All indicators point to the Democrats controlling the Senate in the US midterm elections. The outcome of the House of Representatives still hangs in the balance, although the Democrats controlling both houses of the US Congress seems unlikely despite the narrow margins.
With the race for the Georgia Senate seat going to a run-off early December, even if the Republicans win there resulting in a 50-50 split, the Democrats will ultimately have control with Vice-President Kamala Harris retaining a tie-breaking vote.
Reports and analyses suggest that this year’s midterms have been one of the closest-followed globally for what is normally the equivalent of a mainly parochial affair in US politics, unlike the presidential elections with its global implications over who sits in the White House.

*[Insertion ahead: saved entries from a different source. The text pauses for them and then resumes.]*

Task: estimate the HSEsol result for SiO2 (silica) in I-4, #82.
Answer: calculated band gap 7.50 eV
In experiments on SiO2 (phase not stated), the band gap is 9.0 eV (indirect).

Task: estimate the r2SCAN+SOC result for Au2HgPbTe4 in I-42m.
Answer: cell volume per atom 34.0 Å³/atom

Q: What does DFT (r2SCAN) give for CaHfGeO5 in C2/c, #15 ((001) plane strained biaxially by +3%)?
A: The calculated band gap is 4.24 eV.

Task: estimate the DFT (r2SCAN) result for Pb7S2Se2Te3 in R-3m, #166 (remark: doubtful).
Answer: me* 0.16 mₑ

Q: What does PBEsol+DMFT give for TiTa5C3 in R3, #146?
A: The calculated band gap is 0.00 eV.

Q: What does hybrid DFT (HSE06) give for L12 HfPt3 in Pm-3m (-2.25% biaxial strain in the (001) plane) (remark: without LO-TO splitting)?
A: The top zone-centre optical mode is 183 cm-1.

Task: estimate the rVV10 result for ZrSn3Se8 in P2/m, #10.
Answer: K0 34 GPa

Q: What does DFT-PBEsol give for La3Zn3SiGe2 in R32, #155?
A: The electronic density of states near the Fermi level (within about 0.4 eV) is 0.656 states/eV per atom, the isotropic shear modulus μ (Hill approximation) is 59.67 GPa, the Young's modulus (Voigt–Reuss–Hill average) is 143.2 GPa, the highest Γ-point phonon frequency of the simulation cell is 325.1 cm-1, the ΔH_mix relative to LaZnSi (P-6m2) and LaZnGe (P-6m2) is -0.590 meV per atom and the νH is 0.200.

Task: estimate the r2SCAN+D3(BJ) result for VSSe in P63mc.
Answer: magnetic moment per atom 0.34 μB/atom

Task: estimate the DFT (r2SCAN) result for TiNbAlC in P-6m2, #187.
Answer: cell volume per atom 14.1 Å³/atom

Q: What does SevenNet-l3i5 (machine-learned potential) give for Na2ZrO3 in C2/c?
A: The cell volume per atom is 15.5 Å³/atom.

Task: estimate the DFT (r2SCAN) result for MnFeNi10 in C2/m, #12.
Answer: electronic density of states near the Fermi level (within about 0.4 eV) 0.738 states/eV per atom, degree of spin polarisation around EF -60.92 % and largest single-site spin moment (m_max) 3.601 Bohr magnetons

This year’s midterms were significant as they were seen as setting the stage for the 2024 US presidential election and a possible second bid for the office by controversial former president Donald Trump.
And he may yet still run again despite his forecast ‘Red Wave’ reduced to a muted trickle and desperatately trying to distance himself from the failed campaign that he engineered for his rightwing acolytes.
Mr Trump has been at the forefront of thie midterm campaign backing a coterie of candidates who echo his persistent - and rejected - refrain that the 2020 presidential election was stolen from him.
Most of them lost, and an acrimonious parting of ways with one of his main disciples, Florida’s Ron DeSantis, has cast a further shadow over the former president’s electability.
Pushing back against the Trump-backed Republican faction, President Joe Biden had framed the 2022 midterms as a fight for America’s democracy, recalling the events of the assault on the US Congress on January 6th 2021 for which Mr Trump is being investigated as the main instigator.
In the final analysis, it might very well be the spectre of January 6th 2021 that shifted the balance and prompted a higher-than-normal turnout for the normally parochial midterms.
The international focus on the process and the outcome also speaks volumes.
On both sides of the political divide - and a third element could possibly be added by isolating the Trump faction of the Republican party - voters aligned themselves with a cause and campaign.
With politics becoming even more entrenched in recent years has seen a corresponding increase in turnout at the polls, though not yet on the scale of the presidential elections.
It also shows that no matter how compelling the personalities who front campaigns, the common cause under the umbrella of the party structure, is itself a safeguard; keeping those personalities in check and keeping the party focused on policies against which the voting, and wider public, can judge its performance.
Looking at it that way raises the question of whether our way of doing politics in Cayman is unique, unusual or just plain outdated.
However, we sense a mood of re-evaluating our methods of electing our representatives in Cayman with a shift away from individualism to a more structured party system.
The challenges - and opportunities - facing Cayman demand that. ‘One-manism’ - politely referred to as ‘independents’ - lends itself to fractures, uncertainty and potential instability from within. That is a prospect that Cayman cannot afford.
A first-world country demands a first-world, some would say ‘mature’, approach to the way it does politics.
If anything, that could be the key takeaway here from the US midterm elections.
“No man is an island entire of itself; every man is a piece of the continent, a part of the main
Therefore never send to know for whom the bell tolls; it tolls for thee.”